Thanks, it was dinner time 🙂

data have;
	original="ar/t; br/t";
	output;
	original="k";
	output;
	original="m-p, i";
	output;
run;

data want;
	set have;
	*number of terms;
	n_terms=countc(original, ";,")+1;
	
	*remove r/t;
    p1=tranwrd(original, 'r/t', '');


	do i=1 to n_terms;
	    *separate into items;
		term=scan(p1, i, ';, ');

        *check if fields contains hyphen;
		if find(term, '-') then
			do;
			    *find start and end of loop by converting to ascii and back;
				start_letter=rank(scan(term, 1, '-'));
				end_letter=rank(scan(term, 2, '-'));

                *loop through and output for each letter;
				do j=start_letter to end_letter;
					term=byte(j);
					output;
				end;
			end;
	     *if no hyphen output;
	     else output;

	end;
	keep term original n_terms;
run;

View solution in original post

Reeza · Posted 07-16-2019 06:31 PM

Are those all the rules? How do you know which to expand and which to truncate?
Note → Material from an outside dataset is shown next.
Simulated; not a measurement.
{"formula": "C18H14ClP", "space_group": "P-1", "property": "Bader charges", "method": {"name": "r²SCAN+rVV10, with Bader's analysis of the density", "program": "our DFT code", "known_error": "In our tests on over 100 crystals, our DFT code's and VASP's mean charges of an element differed by 0.01 e in the median, and by about 0.3 e at most, in perchlorates, where our DFT code's match a calculation with all the electrons."}, "notes": ["Sites are numbered by element in the order of the structure's list, and are given only where an element's atoms differ by 0.05 e or more.", "A Bader charge is not an oxidation state: in a salt it's usually smaller, and in an alloy it also counts how the atoms share the space.", "Our own script averages the atoms' charges, and gives any maximum of the density on a bond between two like atoms of a non-metal or metalloid to those atoms.", "The remaining notes are on the crystal's structure and ground state.", "In a crystal of molecules, the gap in r²SCAN+rVV10 was typically 35 to 45% narrower than by G₀W₀ in our tests."], "values": {"mean_charges_e": {"C": -0.13, "H": 0.06, "P": 1.7, "Cl": -0.26}, "charges_of_unlike_sites_e": {"C1": -0.05, "C2": -0.6, "C3": -0.05, "C4": -0.05, "C5": -0.04, "C6": -0.05, "C7": -0.03, "C8": -0.56, "C9": -0.63, "C10": -0.05, "C11": -0.04, "C12": -0.03, "C13": 0.03, "C14": -0.05, "C15": -0.04, "C16": -0.03, "C17": -0.05, "C18": 0.01}, "mean_basin_volumes_Å3": {"C": 11.6, "H": 6.7, "P": 17.8, "Cl": 28.2}}, "structure": {"cell": {"a": 8.298, "b": 10.208, "c": 10.25, "alpha": 111.77, "beta": 99.22, "gamma": 111.54}, "sites": [["C", "2i", 0.0054, 0.0285, 0.2533], ["C", "2i", 0.0191, 0.8006, 0.2665], ["C", "2i", 0.0383, 0.0819, 0.6926], ["C", "2i", 0.1045, 0.0202, 0.1559], ["C", "2i", 0.1157, 0.7917, 0.1663], ["C", "2i", 0.1565, 0.9, 0.1102], ["C", "2i", 0.1765, 0.4958, 0.268], ["C", "2i", 0.1766, 0.6361, 0.3626], ["C", "2i", 0.2121, 0.5206, 0.7971], ["C", "2i", 0.2797, 0.6463, 0.7622], ["C", "2i", 0.3042, 0.5412, 0.9354], ["C", "2i", 0.3362, 0.4788, 0.2852], ["C", "2i", 0.3446, 0.7579, 0.4742], ["C", "2i", 0.4344, 0.7889, 0.8633], ["C", "2i", 0.4603, 0.6842, 0.0366], ["C", "2i", 0.5004, 0.6023, 0.3979], ["C", "2i", 0.4741, 0.1921, -0.0007], ["C", "2i", 0.5055, 0.7436, 0.4926], ["H", "2i", 0.0343, 0.8775, 0.7096], ["H", "2i", 0.0494, 0.3993, 0.1791], ["H", "2i", 0.114, 0.0746, 0.6154], ["H", "2i", 0.1415, 0.1073, 0.1153], ["H", "2i", 0.1612, 0.7012, 0.1333], ["H", "2i", 0.2314, 0.8914, 0.0325], ["H", "2i", 0.2119, 0.6311, 0.6538], ["H", "2i", 0.2553, 0.4454, 0.9647], ["H", "2i", 0.3339, 0.3698, 0.2101], ["H", "2i", 0.3518, 0.0814, 0.9208], ["H", "2i", 0.3678, 0.1582, 0.4199], ["H", "2i", 0.3749, 0.4103, 0.5869], ["H", "2i", 0.4845, 0.8842, 0.8336], ["H", "2i", 0.4699, 0.3021, 0.8566], ["P", "2i", 0.0266, 0.3309, 0.6469], ["Cl", "2i", 0.3569, 0.9368, 0.5965]], "relaxed_in": "r²SCAN+rVV10", "starting_structure": "a measured one from the Crystallography Open Database"}, "ground_state": {"method": "r²SCAN+rVV10", "program": "our DFT code", "energy_above_hull_meV_per_atom": 200, "magnetic_order": "none"}, "notes_on_the_results": {"notes": ["The remaining notes are on the crystal's structure and ground state.", "Its volume ends 8% smaller than in the measured structure from which it began. The calculation leaves out thermal and zero-point expansion."]}, "run_times": {"this_property": ["Our DFT code, r²SCAN+rVV10 single point with Bader charges (68 atoms, 64 k-points): 61 s on 16 vCPUs (Intel Xeon)."]}}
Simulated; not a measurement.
{"formula": "Y(HCO2)3", "space_group": "R3m", "property": "Pockels effect", "method": {"name": "r²SCAN perturbation theory for χ⁽²⁾, the Raman tensors, the Born charges and the vibrations at Γ, in a clamped cell at 0 K and at low optical frequency", "program": "The DFT code, with our own scripts for combining those by Veithen, Gonze and Ghosez's formula", "known_error": "In our tests on ten bulk crystals with gaps over 1.5 eV in r²SCAN, a main entry was typically 16% from the measured one and 0.6 to 1.3 times it, but three or four times off against films of AlN and GaN, and other entries were rougher."}, "notes": ["r is in Voigt's notation, with x along a and z along c. Symmetry gives the entries that aren't listed, and all change sign in the inverted crystal.", "Each largest value is over all polarisations of the light and directions of the field. The field's sense, which isn't given, is the one that makes r positive, and its parts' signs follow that.", "A field E changes the refractive index n by −n³rE/2.", "The remaining notes are on the crystal's structure and ground state.", "The gap in r²SCAN is typically 20 to 30% too narrow, by our tests."], "structure": {"cell": {"a": 10.361, "c": 3.963}, "sites": [["Y", "3a", 0, 0, 0], ["H", "9b", 0.1612, 0.8388, 0.4754], ["C", "9b", 0.1796, 0.8204, 0.2119], ["O", "9b", 0.1315, 0.8685, 0.9831], ["O", "9b", 0.2492, 0.7508, 0.1608]], "relaxed_in": "r²SCAN", "starting_structure": "a calculated one from the Materials Project"}, "values": {"largest_r_pm_per_V": 3.1, "largest_n3r_pm_per_V": 15.8, "largest_n3r_over_the_permittivity_along_the_field_pm_per_V": 2.06, "of_the_largest_r": {"light_polarised": "at θ = 67° from z and φ = −30° from x", "field": "at θ = 82° from z and φ = −30° from x", "electrons_part_pm_per_V": 0.73, "ions_part_pm_per_V": 2.37, "clamped_permittivity_along_the_field": 7.69, "vibrations_that_give_most": [{"frequency_cm-1": 244, "part_pm_per_V": 1.22, "kinetic_energy": "57% on O and 31% on Y"}, {"frequency_cm-1": 266, "part_pm_per_V": 0.48, "kinetic_energy": "75% on O and 12% on C"}, {"frequency_cm-1": 181, "part_pm_per_V": 0.47, "kinetic_energy": "35% on C, 34% on O and 25% on H"}]}, "r_pm_per_V": {"r22": -2.43, "r51": -1.4, "r33": 1.15, "r13": -0.71}, "electrons_parts_pm_per_V": {"r22": -0.95, "r51": 0.08, "r33": 0.27, "r13": 0.07}, "ions_parts_pm_per_V": {"r22": -1.48, "r51": -1.47, "r33": 0.87, "r13": -0.79}, "refractive_indices_for_light_polarised": {"across c": 1.724, "along c": 1.712}}, "ground_state": {"method": "r²SCAN", "program": "dft", "energy_above_hull_meV_per_atom": 129, "magnetic_order": "none"}, "notes_on_the_results": {"notes": ["The electrons' response keeps r²SCAN's own gap, which is about 4.6 eV on its k-mesh, though a mesh can miss the band edges. The cell is clamped, as above its acoustic resonances, so the part that a piezoelectric strain adds is left out.", "The product n³r is largest for about the same light and field as r.", "The ratio of n³r to the clamped permittivity along the field is largest for about the same light and field as r."]}, "run_times": {"this_property": ["r²SCAN DFPT Raman tensors and χ⁽²⁾ with their ground state (13 atoms, 4×4×4 k-mesh, 6×6×6 k-mesh for the density and further k-points of its own for the field's response): 32 s on 16 vCPUs (Intel Xeon).", "r²SCAN DFPT Γ-point phonons, permittivity and Born charges with their ground state (13 atoms, 112 k-points, further k-points of its own for the field's response): 20 s on 16 vCPUs (Intel Xeon).", "Together these used 14 vCPU-minutes."]}}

kothasaikrishna · Posted 07-16-2019 06:37 PM

I have series alphabets from m to p which were mentioned as m-p, I need to expand those and put them in multiple rows

Reeza · Posted 07-16-2019 06:40 PM

So we can ignore the first two observations and everything from them? Only worry about that last record then with the hyphen? It's always a hyphen and no other fields have hyphens? If we don't understand the rules, we can't code a solution.

kothasaikrishna · Posted 07-16-2019 06:55 PM

I have the instructions that i need to take out r/t in the first observation and put the two alphabets a, b in two different observations, for the third observation i need to expand from m to p and put them in different observations and alphabet i comes as the last observation. Thanks!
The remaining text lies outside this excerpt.